Work to be completed:
Return all lines of the listing below that carry the word "PBEsol".

=-=-=

Relaxed structures: MgHg2Zn2Te5

In MgHg2Zn2Te5, every Te atom was replaced by S or Se. Each began in the structure of MgHg2Zn2Te5, and the atoms and the lattice relaxed within its symmetry.

MgHg2Zn2Te5 (Imm2), relaxed in PBEsol+D3(BJ)+U (VASP):
{"group": "Imm2", "cell": {"a": 4.4, "b": 4.412, "c": 31.225}, "sites": [["Hg", "2b", 0, 0.5, 0.2933], ["Hg", "2b", 0, 0.5, 0.9007], ["Mg", "2b", 0, 0.5, 0.5065], ["Te", "2a", 0, 0, 0.0591], ["Te", "2a", 0, 0, 0.2395], ["Te", "2a", 0, 0, 0.455], ["Te", "2a", 0, 0, 0.6497], ["Te", "2a", 0, 0, 0.8472], ["Zn", "2b", 0, 0.5, 0.1042], ["Zn", "2b", 0, 0.5, 0.6948]]}

MgHg2Zn2Te5 (Imm2), relaxed in LDA (CP2K):
{"group": "Imm2", "cell": {"a": 4.433, "b": 4.442, "c": 31.502}, "sites": [["Hg", "2a", 0, 0, 0.2937], ["Hg", "2a", 0, 0, 0.9004], ["Mg", "2a", 0, 0, 0.5062], ["Te", "2b", 0, 0.5, 0.0589], ["Te", "2b", 0, 0.5, 0.2402], ["Te", "2b", 0, 0.5, 0.4543], ["Te", "2b", 0, 0.5, 0.6498], ["Te", "2b", 0, 0.5, 0.8473], ["Zn", "2a", 0, 0, 0.1042], ["Zn", "2a", 0, 0, 0.6951]]}

MgHg2Zn2S5 (Imm2), relaxed in HSE06 (our DFT code):
{"group": "Imm2", "cell": {"a": 3.993, "b": 3.997, "c": 28.551}, "sites": [["Hg", "2b", 0, 0.5, 0.293], ["Hg", "2b", 0, 0.5, 0.9034], ["Mg", "2b", 0, 0.5, 0.5078], ["S", "2a", 0, 0, 0.0575], ["S", "2a", 0, 0, 0.2377], ["S", "2a", 0, 0, 0.4588], ["S", "2a", 0, 0, 0.6479], ["S", "2a", 0, 0, 0.8483], ["Zn", "2b", 0, 0.5, 0.1027], ["Zn", "2b", 0, 0.5, 0.6929]]}

MgHg2Zn2S5 (Imm2), relaxed in PBEsol (our DFT code):
{"group": "Imm2", "cell": {"a": 3.952, "b": 3.959, "c": 28.363}, "sites": [["Hg", "2b", 0, 0.5, 0.2923], ["Hg", "2b", 0, 0.5, 0.903], ["Mg", "2b", 0, 0.5, 0.5083], ["S", "2a", 0, 0, 0.0589], ["S", "2a", 0, 0, 0.2368], ["S", "2a", 0, 0, 0.4587], ["S", "2a", 0, 0, 0.6482], ["S", "2a", 0, 0, 0.8478], ["Zn", "2b", 0, 0.5, 0.1034], ["Zn", "2b", 0, 0.5, 0.6926]]}

MgHg2Zn2S5 (Imm2), relaxed in r2SCAN (our DFT code):
{"group": "Imm2", "cell": {"a": 3.973, "b": 3.98, "c": 28.612}, "sites": [["Hg", "2b", 0, 0.5, 0.2922], ["Hg", "2b", 0, 0.5, 0.9035], ["Mg", "2b", 0, 0.5, 0.5086], ["S", "2a", 0, 0, 0.0585], ["S", "2a", 0, 0, 0.2364], ["S", "2a", 0, 0, 0.4596], ["S", "2a", 0, 0, 0.6479], ["S", "2a", 0, 0, 0.848], ["Zn", "2b", 0, 0.5, 0.1031], ["Zn", "2b", 0, 0.5, 0.6922]]}

MgHg2Zn2Se5 (Imm2), relaxed in PBEsol (our DFT code):
{"group": "Imm2", "cell": {"a": 4.148, "b": 4.156, "c": 29.673}, "sites": [["Hg", "2a", 0, 0, 0.2929], ["Hg", "2a", 0, 0, 0.9024], ["Mg", "2a", 0, 0, 0.5075], ["Se", "2b", 0, 0.5, 0.0585], ["Se", "2b", 0, 0.5, 0.238], ["Se", "2b", 0, 0.5, 0.4575], ["Se", "2b", 0, 0.5, 0.6486], ["Se", "2b", 0, 0.5, 0.8478], ["Zn", "2a", 0, 0, 0.1034], ["Zn", "2a", 0, 0, 0.6934]]}

MgHg2Zn2Se5 (Imm2), relaxed in r2SCAN (our DFT code):
{"group": "Imm2", "cell": {"a": 4.169, "b": 4.176, "c": 29.907}, "sites": [["Hg", "2b", 0, 0.5, 0.2928], ["Hg", "2b", 0, 0.5, 0.9029], ["Mg", "2b", 0, 0.5, 0.5078], ["Se", "2a", 0, 0, 0.0581], ["Se", "2a", 0, 0, 0.2376], ["Se", "2a", 0, 0, 0.4584], ["Se", "2a", 0, 0, 0.6483], ["Se", "2a", 0, 0, 0.848], ["Zn", "2b", 0, 0.5, 0.1031], ["Zn", "2b", 0, 0.5, 0.6931]]}

MgHg2Zn2Se5 (Imm2), relaxed in PBEsol+D3(BJ)+U (VASP):
{"group": "Imm2", "cell": {"a": 4.094, "b": 4.105, "c": 29.346}, "sites": [["Hg", "2b", 0, 0.5, 0.292], ["Hg", "2b", 0, 0.5, 0.9027], ["Mg", "2b", 0, 0.5, 0.5084], ["Se", "2a", 0, 0, 0.0595], ["Se", "2a", 0, 0, 0.2366], ["Se", "2a", 0, 0, 0.4584], ["Se", "2a", 0, 0, 0.6484], ["Se", "2a", 0, 0, 0.8475], ["Zn", "2b", 0, 0.5, 0.1037], ["Zn", "2b", 0, 0.5, 0.6927]]}

MgHg2Zn2Se5 (Imm2), relaxed in LDA (CP2K):
{"group": "Imm2", "cell": {"a": 4.119, "b": 4.128, "c": 29.458}, "sites": [["Hg", "2a", 0, 0, 0.2927], ["Hg", "2a", 0, 0, 0.902], ["Mg", "2a", 0, 0, 0.5075], ["Se", "2b", 0, 0.5, 0.059], ["Se", "2b", 0, 0.5, 0.238], ["Se", "2b", 0, 0.5, 0.4571], ["Se", "2b", 0, 0.5, 0.6488], ["Se", "2b", 0, 0.5, 0.8476], ["Zn", "2a", 0, 0, 0.1037], ["Zn", "2a", 0, 0, 0.6935]]}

=-=-=

Written solution:
MgHg2Zn2Te5 (Imm2), relaxed in PBEsol+D3(BJ)+U (VASP):
MgHg2Zn2S5 (Imm2), relaxed in PBEsol (our DFT code):
MgHg2Zn2Se5 (Imm2), relaxed in PBEsol (our DFT code):
MgHg2Zn2Se5 (Imm2), relaxed in PBEsol+D3(BJ)+U (VASP):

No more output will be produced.